Another memorable figure is the Possessive Mother who comes to Heaven insisting that she see her son. When she is told that she’s not ready, that she hasn’t yet learned to love and is treating God as a means to get to her son, she explodes. “If He loved me he’d let me see my boy. If He loved me why did He take Michael away from me?” (10)Insisting that Mother-love is “the highest and holiest feeling in human nature” she is told that “no natural feelings are high or low, holy or unholy, in themselves. They are all holy when God’s hand is on the rein. They all go bad when they set up on their own and make themselves into false gods.” (11) She argues, “I don’t believe in a God who keeps mother and son apart. I believe in a God of love. No one has the right to come between me and my son. Not even God. Tell Him that to His face. I want my boy, and I mean to have him. He is mine, do you understand? Mine, mine, mine, for ever and ever.” (12) Later MacDonald points out the difference between self-giving, godly love and the selfish, lesser love which is not so much love as need. “She loved her son too little, not too much,” he explains. “If she had loved him more there’d be no difficulty. I do not know how her affair will end. But it may well be that at this moment she’s demanding to have him down with her in Hell.” (13)

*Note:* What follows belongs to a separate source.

Relaxed structures from a DFT study of these cases:
- HfCl4 adsorbed on a full inhibitor layer of butanoic acid (bound by nPrCOOH + OH* → C4H7O2* + H2O; 3.4 per nm²) on amorphous SiO2 with 4.1 OH per nm²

There are countless other characters, only one of whom decides to stay in Heaven. The rest are driven by selfishness, self righteousness, or pride to return to Hell. Here is where we come to discover one of the key features in Lewis’ theology, an insistence that God does not send people to Hell. Some people refuse to believe in Jesus Christ because they have trouble understanding how a good and loving God could send someone to hell. Lewis’ answer is both simple and biblical: He doesn’t. Heaven was created for human beings; Hell was not. In The Problem of Pain Lewis writes, “You will remember that in the parable (cf. Matthew 25. 34, 41) the saved go to a place prepared for them, while the damned go to a place never intended for men at all.” (14) He considers it a miracle that God would give us the freedom to reject Him and His blessings. Yet he does, and so Lewis concludes in The Problem of Pain, “I willingly believe that the damned are, in one sense, successful rebels to the end; that the doors of hell are locked on the inside.” (15) MacDonald says the same in The Great Divorce: “There are only two kinds of people in the end: those who say to God, ‘Thy will be done.’ And those to whom God says, ‘Thy will be done.’ All that are in Hell choose it. Without that self-choice there would be no Hell. No soul that seriously and constantly desires joy will ever miss it. Those who seek find. To those who knock, it is opened.” (16)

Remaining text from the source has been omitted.